* REQUIRED WORK
- A) According to the passage on drone swarms, whom was the predictive model intended to help make decisions regarding the configuration of the swarm?
- B) State whether each of the following agrees with the passage on drone swarms, answering yes or no and quoting the deciding words exactly: (i) the right strategy ensures that a drone is never in a near-collision situation; (ii) each drone must be capable of autonomous decisions; (iii) a drone's movement to avoid a collision may affect other drones, however far away they are.

* PASSAGE SHOWN
--------------------
The main objective of the research presented here was the development of a predictive model to link the parameters used for the formation of drones with the extent of the disruption caused by an intruder, and thus with the energy costs associated with the execution of the collision avoidance algorithm by the drones in the swarm. This model was intended to help the managers of the swarm to make decisions regarding the configuration of the swarm, and to anticipate the additional energy usage.


Anti-collision algorithm

Regardless of any strategy applied, a drone may always be in a near-collision situation. Each drone must therefore be able to make autonomous decisions in accordance with the implemented collision avoidance algorithm43. However, the movement of a drone to avoid a collision may have an impact on other drones if they are close enough to be affected by its movement.
--------------------
* SOURCE MATERIAL

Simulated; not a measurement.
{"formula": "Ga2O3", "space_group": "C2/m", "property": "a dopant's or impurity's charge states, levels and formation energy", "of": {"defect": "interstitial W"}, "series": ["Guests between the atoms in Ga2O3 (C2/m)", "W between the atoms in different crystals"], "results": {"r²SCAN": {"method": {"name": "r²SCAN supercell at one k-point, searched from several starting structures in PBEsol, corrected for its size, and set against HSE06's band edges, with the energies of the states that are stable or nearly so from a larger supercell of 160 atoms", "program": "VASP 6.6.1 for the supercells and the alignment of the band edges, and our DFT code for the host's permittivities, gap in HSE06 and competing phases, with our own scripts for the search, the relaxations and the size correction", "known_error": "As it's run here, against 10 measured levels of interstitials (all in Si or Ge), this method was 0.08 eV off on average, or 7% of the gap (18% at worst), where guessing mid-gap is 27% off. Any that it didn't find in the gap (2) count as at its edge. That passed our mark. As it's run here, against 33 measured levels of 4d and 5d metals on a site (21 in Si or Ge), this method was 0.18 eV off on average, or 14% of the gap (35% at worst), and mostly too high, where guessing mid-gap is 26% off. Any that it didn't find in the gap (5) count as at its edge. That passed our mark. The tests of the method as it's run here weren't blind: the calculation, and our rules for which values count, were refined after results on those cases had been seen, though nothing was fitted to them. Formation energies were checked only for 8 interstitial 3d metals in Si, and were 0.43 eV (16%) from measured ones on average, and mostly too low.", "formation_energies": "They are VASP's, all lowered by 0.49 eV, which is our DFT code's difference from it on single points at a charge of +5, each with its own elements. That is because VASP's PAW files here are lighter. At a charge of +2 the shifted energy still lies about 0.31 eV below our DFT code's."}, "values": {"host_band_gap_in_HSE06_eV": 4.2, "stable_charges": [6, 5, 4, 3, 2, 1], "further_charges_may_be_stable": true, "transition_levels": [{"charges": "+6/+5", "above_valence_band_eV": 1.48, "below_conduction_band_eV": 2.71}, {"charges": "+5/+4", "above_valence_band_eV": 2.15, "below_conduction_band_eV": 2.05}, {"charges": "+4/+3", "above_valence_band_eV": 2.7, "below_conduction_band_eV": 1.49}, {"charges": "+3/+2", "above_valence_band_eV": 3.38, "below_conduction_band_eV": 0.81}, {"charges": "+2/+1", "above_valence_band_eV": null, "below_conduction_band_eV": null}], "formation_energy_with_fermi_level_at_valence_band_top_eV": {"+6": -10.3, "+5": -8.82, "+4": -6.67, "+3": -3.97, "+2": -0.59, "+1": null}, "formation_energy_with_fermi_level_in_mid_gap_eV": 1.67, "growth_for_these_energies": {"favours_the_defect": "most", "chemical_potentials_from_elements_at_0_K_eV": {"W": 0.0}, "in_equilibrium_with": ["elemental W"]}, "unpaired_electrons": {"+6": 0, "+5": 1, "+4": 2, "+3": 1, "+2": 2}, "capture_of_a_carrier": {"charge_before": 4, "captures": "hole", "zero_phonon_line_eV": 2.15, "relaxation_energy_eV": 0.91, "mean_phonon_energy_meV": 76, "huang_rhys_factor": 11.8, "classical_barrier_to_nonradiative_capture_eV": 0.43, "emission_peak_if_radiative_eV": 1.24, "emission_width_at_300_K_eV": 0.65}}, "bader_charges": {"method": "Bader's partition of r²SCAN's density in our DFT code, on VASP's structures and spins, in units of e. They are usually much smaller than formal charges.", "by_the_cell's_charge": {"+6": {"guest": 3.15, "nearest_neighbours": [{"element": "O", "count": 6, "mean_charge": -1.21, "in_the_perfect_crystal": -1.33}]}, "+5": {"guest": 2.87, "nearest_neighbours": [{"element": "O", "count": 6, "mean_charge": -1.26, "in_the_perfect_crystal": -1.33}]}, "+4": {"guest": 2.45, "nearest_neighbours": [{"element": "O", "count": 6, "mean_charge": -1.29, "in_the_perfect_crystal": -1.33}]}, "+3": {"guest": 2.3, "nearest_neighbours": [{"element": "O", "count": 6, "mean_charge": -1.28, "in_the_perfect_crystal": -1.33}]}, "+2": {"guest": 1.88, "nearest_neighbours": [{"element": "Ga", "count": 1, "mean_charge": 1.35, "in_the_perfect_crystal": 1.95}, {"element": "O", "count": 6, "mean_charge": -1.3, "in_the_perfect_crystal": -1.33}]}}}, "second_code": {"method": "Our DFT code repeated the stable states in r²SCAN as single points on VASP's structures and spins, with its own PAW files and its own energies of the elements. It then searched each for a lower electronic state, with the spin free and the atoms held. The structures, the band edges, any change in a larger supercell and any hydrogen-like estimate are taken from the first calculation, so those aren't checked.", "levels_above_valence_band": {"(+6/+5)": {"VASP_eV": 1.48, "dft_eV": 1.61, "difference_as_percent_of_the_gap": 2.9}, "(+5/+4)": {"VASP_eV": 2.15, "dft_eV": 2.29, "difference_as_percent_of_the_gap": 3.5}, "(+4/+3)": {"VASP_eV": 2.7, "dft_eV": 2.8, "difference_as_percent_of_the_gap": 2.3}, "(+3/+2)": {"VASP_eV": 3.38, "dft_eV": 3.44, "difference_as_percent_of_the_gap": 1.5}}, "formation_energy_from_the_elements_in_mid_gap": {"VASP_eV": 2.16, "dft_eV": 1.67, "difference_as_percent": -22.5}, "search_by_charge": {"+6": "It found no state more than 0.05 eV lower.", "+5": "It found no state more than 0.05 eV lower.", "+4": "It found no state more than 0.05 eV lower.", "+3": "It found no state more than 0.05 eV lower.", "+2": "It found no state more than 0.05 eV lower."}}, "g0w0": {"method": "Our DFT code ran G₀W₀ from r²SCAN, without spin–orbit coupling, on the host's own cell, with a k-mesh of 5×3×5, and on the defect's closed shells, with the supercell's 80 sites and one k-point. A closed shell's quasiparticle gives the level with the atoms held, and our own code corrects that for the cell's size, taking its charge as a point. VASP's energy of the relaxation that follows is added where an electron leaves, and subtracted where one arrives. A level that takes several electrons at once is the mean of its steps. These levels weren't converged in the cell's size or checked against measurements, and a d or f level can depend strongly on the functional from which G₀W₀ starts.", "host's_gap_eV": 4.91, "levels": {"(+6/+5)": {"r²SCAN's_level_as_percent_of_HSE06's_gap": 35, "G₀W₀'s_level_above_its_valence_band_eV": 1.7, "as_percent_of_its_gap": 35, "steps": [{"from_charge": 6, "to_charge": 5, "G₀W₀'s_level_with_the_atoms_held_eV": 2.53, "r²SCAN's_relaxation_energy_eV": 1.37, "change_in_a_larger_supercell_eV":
--------------------
* ANSWERS TO THE TASKS
- A) The managers of the swarm.

- B)
(i) No: "Regardless of any strategy applied, a drone may always be in a near-collision situation."
(ii) Yes: "Each drone must therefore be able to make autonomous decisions".
(iii) No: "if they are close enough to be affected by its movement".